The discovery of a terrorist cell in Afghanistan isn't a rare occurrence. Afghan and U.S.-led international forces have made many terrorist arrests over the years. But the discovery of a cell at the university was especially alarming, Mashal said.

"An uneducated teenage suicide bomber who comes from the mountains of Waziristan cannot easily determine his target, while the members of this group are doctors and engineers, who knew how to use the Internet and computers," Mashal said.

The announcement of the cell and the assertion that it was tied to the Haqqani network also were likely to add to the tensions that now characterize Afghanistan's relationship with Pakistan, a key U.S. ally in the fight against al Qaida and the Taliban.

Afghan and U.S. authorities in recent weeks have linked the Haqqani network, an Afghan insurgent group whose headquarters are thought to be in Pakistan, to Pakistan's spy agency, the Inter-Services Intelligence Directorate. They've also blamed it for recent attacks on the U.S. Embassy in Kabul and the assassination of the head of Afghanistan's peace committee.

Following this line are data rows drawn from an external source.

{"compound": "rubidium thallium iodide (RbTlI2)", "space_group": "P4/mmm", "method": "r2SCAN shifted to the HSE06 gap with spin–orbit coupling", "computed onset above band gap [eV]": 0.53, "onset of direct absorption at 10 per μm [eV]": 3.28, "direct absorption at 589 nm [per μm]": 0.00, "efficiency of an ideal solar cell 0.5 μm thick by direct absorption [%]": 9.9}
{"compound": "P2TeS8", "space_group": "C2/m", "method": "r2SCAN+rVV10 shifted to the HSE06 gap", "computed onset above band gap [eV]": 0.44, "onset of direct absorption at 10 per μm [eV]": 2.26, "direct absorption at 589 nm [per μm]": 0.52, "efficiency of an ideal solar cell 0.5 μm thick by direct absorption [%]": 16.9}
{"compound": "Ba6RhP2I3", "space_group": "C2/m", "method": "r2SCAN+rVV10 shifted to the HSE06 gap", "computed onset above band gap [eV]": 0.10, "onset of direct absorption at 10 per μm [eV]": 2.28, "direct absorption at 589 nm [per μm]": 4.0, "efficiency of an ideal solar cell 0.5 μm thick by direct absorption [%]": 21.1}
{"compound": "CsRuTeO6", "space_group": "Imma", "method": "r2SCAN shifted to the HSE06 gap", "computed onset above band gap [eV]": 0.16, "onset of direct absorption at 10 per μm [eV]": 2.45, "direct absorption at 589 nm [per μm]": 0.00, "efficiency of an ideal solar cell 0.5 μm thick by direct absorption [%]": 16.2}
{"compound": "C20H12Cl4N2", "space_group": "P21/c", "method": "r2SCAN+rVV10 shifted to the HSE06 gap", "computed onset above band gap [eV]": 0.21, "onset of direct absorption at 10 per μm [eV]": 3.01, "direct absorption at 589 nm [per μm]": 0.00, "efficiency of an ideal solar cell 0.5 μm thick by direct absorption [%]": 2.9}
{"compound": "Li4PdIrO6", "space_group": "C2", "method": "r2SCAN shifted to the HSE06 gap", "computed onset above band gap [eV]": 0.00, "onset of direct absorption at 10 per μm [eV]": 1.68, "direct absorption at 589 nm [per μm]": 1.1, "efficiency of an ideal solar cell 0.5 μm thick by direct absorption [%]": 27.2}
{"compound": "strontium lanthanum indium selenide (Sr2LaInSe4)", "space_group": "P2/m", "method": "r2SCAN+rVV10 shifted to the HSE06 gap", "computed onset above band gap [eV]": 1.55, "onset of direct absorption at 10 per μm [eV]": 2.95, "direct absorption at 589 nm [per μm]": 2.6, "efficiency of an ideal solar cell 0.5 μm thick by direct absorption [%]": 3.3}
{"compound": "potassium thallium titanium bromide (K2TlTiBr6)", "space_group": "P-1", "method": "r2SCAN+U+rVV10 shifted to the HSE06 gap", "computed onset above band gap [eV]": 0.28, "onset of direct absorption at 10 per μm [eV]": 3.97, "direct absorption at 589 nm [per μm]": 0.00, "efficiency of an ideal solar cell 0.5 μm thick by direct absorption [%]": 4.3}
{"compound": "potassium uranium tin telluride (K2U2SnTe6)", "space_group": "C2/m", "method": "r2SCAN+rVV10 shifted to the HSE06 gap", "computed onset above band gap [eV]": 0.02, "onset of direct absorption at 10 per μm [eV]": 1.42, "direct absorption at 589 nm [per μm]": 14, "efficiency of an ideal solar cell 0.5 μm thick by direct absorption [%]": 32.1}
{"compound": "C14H18N4O4S2", "space_group": "P-1", "method": "r2SCAN+rVV10 shifted to the HSE06 gap", "computed onset above band gap [eV]": 0.07, "onset of direct absorption at 10 per μm [eV]": 3.28, "direct absorption at 589 nm [per μm]": 0.00, "efficiency of an ideal solar cell 0.5 μm thick by direct absorption [%]": 2.1}
{"compound": "KNb2PS10", "space_group": "Pca21", "method": "r2SCAN+rVV10 shifted to the HSE06 gap", "computed onset above band gap [eV]": 0.06, "onset of direct absorption at 10 per μm [eV]": 3.27, "direct absorption at 589 nm [per μm]": 0.00, "efficiency of an ideal solar cell 0.5 μm thick by direct absorption [%]": 11.9}
{"compound": "Na4Ho3YSe8", "space_group": "R-3m", "method": "r2SCAN+rVV10 shifted to the HSE06 gap", "remark": "4f levels left out", "computed onset above band gap [eV]": 0.97, "onset of direct absorption at 10 per μm [eV]": 3.68, "direct absorption at 589 nm [per μm]": 0.00, "efficiency of an ideal solar cell 0.5 μm thick by direct absorption [%]": 0.6}
{"compound": "francium ytterbium iodide (Fr2YbI4)", "space_group": "I4/mmm", "method": "r2SCAN shifted to the HSE06 gap with spin–orbit coupling", "computed onset above band gap [eV]": 0.00, "onset of direct absorption at 10 per μm [eV]": 6.63, "direct absorption at 589 nm [per μm]": 0.00, "efficiency of an ideal solar cell 0.5 μm thick by direct absorption [%]": 11.6}
{"compound": "strontium gallium molybdenum oxide (SrGaMoO5)", "space_group": "C2/c", "method": "r2SCAN+U shifted to the HSE06 gap", "computed onset above band gap [eV]": 0.17, "onset of direct absorption at 10 per μm [eV]": 1.72, "efficiency of an ideal solar cell 0.5 μm thick by direct absorption [%]": 24.1}
{"compound": "Nb3TeBr3Cl4", "space_group": "P3m1", "method": "r2SCAN+rVV10 shifted to the HSE06 gap", "computed onset above band gap [eV]": 0.00, "onset of direct absorption at 10 per μm [eV]": 1.90, "direct absorption at 589 nm [per μm]": 4.7, "efficiency of an ideal solar cell 0.5 μm thick by direct absorption [%]": 26.6}
{"compound": "SrCoRuO5", "space_group": "C2/c", "method": "r2SCAN+U shifted to the HSE06 gap", "computed onset above band gap [eV]": 0.80, "onset of direct absorption at 10 per μm [eV]": 2.55, "direct absorption at 589 nm [per μm]": 0.81, "efficiency of an ideal solar cell 0.5 μm thick by direct absorption [%]": 12.4}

Kabul University, founded in 1932, is Afghanistan's largest university. It was a hotbed of political activity in the late 1960s and early 1970s, although the government officially banned such activity on campus in 1968. Many of the Afghanistan's current leaders, from the left and the right, began their political careers by engaging in campus politics during this time.

In his visits to Kabul University, Karzai frequently encourages students to avoid political activities. But the university is still a political center, where movements, including the Taliban, recruit members.